• [SOURCE PASSAGE]
Why Young People Need So Much Feedback (& What To Do With This Information)

And I think managers need to understand that part of the reason that this generation is so desperate for constant feedback is because there is a level of confidence that’s built on self esteem, which means it’s very easily shaken.

And so because there’s not real confidence there, it’s that affirmation, it’s that feedback that helps keep things level. Whereas if they’d been built on competence, you can handle a little bit more rocking of the boat. So I think managers need to understand, they need the feedback to help build confidence, even though they may present as being maybe even overconfident. That feedback is what undergirds a confidence, builds on self esteem.

There’s also, I think, just a need for them to explain why they have to do things. Like, I can remember we had an intern come in, and we had him basically do a bunch of photocopying for us for some briefs, and we had had another intern who we’d given the same task to. Different case, but same task, and they made an absolute mess of it. Pages were upside down. They weren’t in the right order. And clearly they just thought, well, it’s photocopying. How hard can it be? And they didn’t really take any pride in their work. The other intern did exactly what we told them to do. They did it quickly, but more importantly, they did it accurately.

And so we were like, all right, we can trust this guy with a little bit more stuff. And so he started getting more sophisticated, more demanding tasks. And he was the intern that we offered a job to as a young associate when he finished law school because he did the small and menial, and he did it really well. And so I think there’s this idea that this is beneath me, that some task is beneath me, but don’t lose sight of the fact that doing some tasks well, even if they’re small, will help you do the more sophisticated tasks in a way that will matter.

[00:25:11] Heather: As a lawyer, and I would say so that’s speaking to the young people, but to the older, like the people who are managing, remember to explain completely why behind, why they need to be doing that so they can get to that point.

[00:25:27] Ben: And I think also let them know that if you’re going to give them a bit of a hard time, there’s a reason for it.

• [REQUIREMENT]
Using the passage on young people and feedback, what are the answers to these?
1. According to the passage, what is this generation's "very easily shaken" level of confidence built on?
2. What two things were wrong with the pages when one intern made "an absolute mess" of the photocopying?
3. What does Ben say to let them know if you're going to give them a bit of a hard time?

• [INFORMATION PROVIDED]

has moved 1.6 Å away from it.", "The defect's own relaxation in HSE06 gained 0.02 eV at +3, 0.01 eV at +2, 0.01 eV at +1, 0.01 eV at 0, 0.02 eV at −1, 0.01 eV at −2 and 0.02 eV at −3.", "The following capture's numbers are only for information, and aren't settled, since one of its two states isn't counted as stable. At a charge of +2 the defect can capture a hole from the valence-band top, which frees 4.82 eV. The atoms then rearrange, by 9.0 amu^½ Å in mass-weighted distance, and give 3.16 eV to phonons, so the emission peaks at 1.66 eV. Of that relaxation, 0.68 eV is the correction for the cell's size, mostly for the ions' polarisation beyond it. The motion and its forces are only those within the cell. An atom moves by 1.5 Å or more, even to the nearest copy of the final structure. By the forces that set off that motion, the phonons' mean energy is 86 meV, and so the Huang–Rhys factor is 37. That makes the band 1.23 eV wide at half its height in the cold, and 1.27 eV at 300 K. The two states' parabolas cross 0.22 eV up, which is the classical barrier to capture without light. Any error in HSE06's gap passes into these energies. This capture is at the level (+3/+2), 4.82 eV above the valence-band top and 4.75 eV below the conduction-band bottom. That isn't among the levels above, since the state at a charge of +2 misses being stable by 0.22 eV where it comes nearest. In that state, with one unpaired electron and 39% of the atoms' spin on one B, it has 3 O at 1.46 Å.", "HSE06 often makes so wide a gap too narrow, by a few tenths of an eV or, in the widest, by over 2 eV, so levels may lie further from one edge or both than is given, and one just inside the true gap may be missed."], "on DD-RSH-CAM": ["Our DFT code then relaxed the perfect cell and seven of the defect's structures in DD-RSH-CAM, on the same lattice. The perfect cell's atoms hardly moved. The valence-band top is the perfect cell's highest level, moved by DD-RSH-CAM's step from its k-point to the true top, and the gap of 11.7 eV is DD-RSH-CAM's by our DFT code. DD-RSH-CAM's share of exact exchange falls from 100% at short range to 34% at long range, which is the inverse of the crystal's electronic permittivity, and is half way between at 0.3 Å.", "At each structure's end our DFT code searched for a lower electronic state, with the net spin free. The atoms were held in that search, so it can miss a state that is lower only once they have moved. For the states that count it found none more than 0.03 eV lower.", "With r²SCAN, VASP also relaxed the states that are stable or nearly so in a larger supercell, of 224 atoms whose images lie 12.5 Å apart, and corrected them likewise. That changed their energies by −0.03 eV at +3, −0.14 eV at +2, −0.10 eV at +1, −0.09 eV at 0, −0.14 eV at −1, −0.18 eV at −2 and −0.33 eV at −3. DD-RSH-CAM wasn't run in that cell, and its energies at those charges are given the same changes. Any other charge takes the change of the nearest one that was repeated.", "As the Fermi level rises through the gap, the defect's charge goes from +3 to +1, then 0, then −1, then −3. (+3/+1) lies 6.05 eV above the valence-band top and 5.62 eV below the conduction-band bottom. It takes more than one electron at once (negative U), and there the charge +2 lies 0.17 eV higher. (+1/0) lies 6.80 eV above the valence-band top and 4.88 eV below the conduction-band bottom. (0/−1) lies 8.13 eV above the valence-band top and 3.55 eV below the conduction-band bottom. (−1/−3) lies 8.88 eV above the valence-band top and 2.80 eV below the conduction-band bottom. It takes more than one electron at once (negative U), and there the charge −2 lies 0.13 eV higher.", "Counting from the valence-band top, the study from r²SCAN's energies, in HSE06's gap of 9.6 eV, has (+3/+1) at 4.68 eV; (+1/0) at 5.47 eV; (0/−1) at 6.85 eV; (−1/−3) at 7.52 eV. That puts (+3/+1) 4.88 eV, (+1/0) 4.09 eV, (0/−1) 2.72 eV and (−1/−3) 2.04 eV below HSE06's conduction-band bottom.", "At a charge of +3, it has 4 O at 1.45 to 1.54 Å, and one Be atom has moved 2.0 Å away from it. At a charge of +1, it has 1 O at 1.20 Å, and one O atom has moved 0.7 Å away from it. At a charge of 0, with one unpaired electron and 57% of the atoms' spin on one B and one O, it has 1 O at 1.27 Å, and one O atom has moved 0.9 Å away from it. At a charge of −1, it has 1 O at 1.36 Å, and one O atom has moved 1.0 Å away from it. At a charge of −3, it has 1 O at 1.48 Å and 3 Be at 1.76 to 1.79 Å, and one O atom has moved 1.6 Å away from it.", "The defect's own relaxation in DD-RSH-CAM gained 0.07 eV at +3, 0.05 eV at +2, 0.03 eV at +1, 0.02 eV at 0, 0.04 eV at −1, 0.04 eV at −2 and 0.05 eV at −3.", "The following capture's numbers are only for information, and aren't settled, since one of its two states isn't counted as stable. At a charge of +1 the defect can capture a hole from the valence-band top, which frees 5.88 eV. Its luminescence isn't settled, since in one parabola the forces would account for under half of the relaxation within the cell (as where a bond forms or breaks, or more rarely where one k-point sets the two states' unlike orientations apart in energy), so these numbers are only for information. The atoms then move, by 6.6 amu^½ Å in mass-weighted distance, and give 4.76 eV to phonons, so the emission peaks at 1.12 eV. Of that relaxation, 0.46 eV is the correction for the cell's size, mostly for the ions' polarisation beyond it. The motion and its forces are only those within the cell. By the forces that set off that motion, the phonons' mean energy is 53 meV, and so the Huang–Rhys factor is 90. That makes the band 1.18 eV wide at half its height in the cold, and 1.35 eV at 300 K. The two states' parabolas cross 0.07 eV up, which is the classical barrier to capture without light. Any error in DD-RSH-CAM's gap passes into these energies. This capture is at the level (+2/+1), 5.88 eV above the valence-band top and 5.79 eV below the conduction-band bottom. That isn't among the levels above, since the state at a charge of +2 misses being stable by 0.17 eV where it comes nearest. In that state, with one unpaired electron and 39% of the atoms' spin on one B, it has 3 O at 1.45 Å.", "In our tests on nine oxides of Zn, Cd or main-group metals, DD-RSH-CAM's gap was always wider than the measured one, by 0.7 eV on average. So this gap may be too wide, and levels may lie nearer one edge or both than is given."]}, "run_times": ["HSE06 single point, with a search for lower states, in our DFT code, 2 runs (104 to 105 atoms): 123 to 192 s each on 8 vCPUs (AMD EPYC, Intel Xeon).", "HSE06 relaxation, with a search for lower states, in our DFT code, 9 runs (104 to 105 atoms): 90 to 1,412 s each on 8 vCPUs (AMD EPYC, Intel Xeon).", "HSE06 band edges of the host in our DFT code (4 atoms): 5 s on 16 vCPUs (AMD EPYC).", "DD-RSH-CAM single point, with a search for lower states, in our DFT code, 2 runs (104 to 105 atoms): 230 to 340 s each on 8 vCPUs (AMD EPYC).", "DD-RSH-CAM relaxation, with a search for lower states, in our DFT code, 9 runs (104 to 105 atoms): 180 to 2,560 s each on 8 vCPUs (AMD EPYC, Intel Xeon).", "DD-RSH-CAM band edges of the host in our DFT code (4 atoms): 6 s on 16 vCPUs (AMD EPYC).", "HSE06 single point of a reference in our DFT code (12 atoms): 20 s on 8 vCPUs (AMD EPYC).", "r²SCAN single point, with a search for lower states, in our DFT code, 6 runs (104 to 105 atoms): 45 to 403 s each on 8 vCPUs (Intel Xeon).", "r²SCAN single point of a reference in our DFT code (12 atoms): 4 s on 8 vCPUs (AMD EPYC).", "G₀W₀ of the host in our DFT code (4 atoms): 12 s on 16 vCPUs (Intel Xeon).", "G₀W₀ of a doped supercell in our DFT code, 4 runs (105 atoms): 42 to 93 s each on 16 vCPUs (Intel Xeon)."]}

• [EXERCISE ANSWER]
1. Self esteem.
2. They were upside down and weren't in the right order.
3. That there's a reason for it.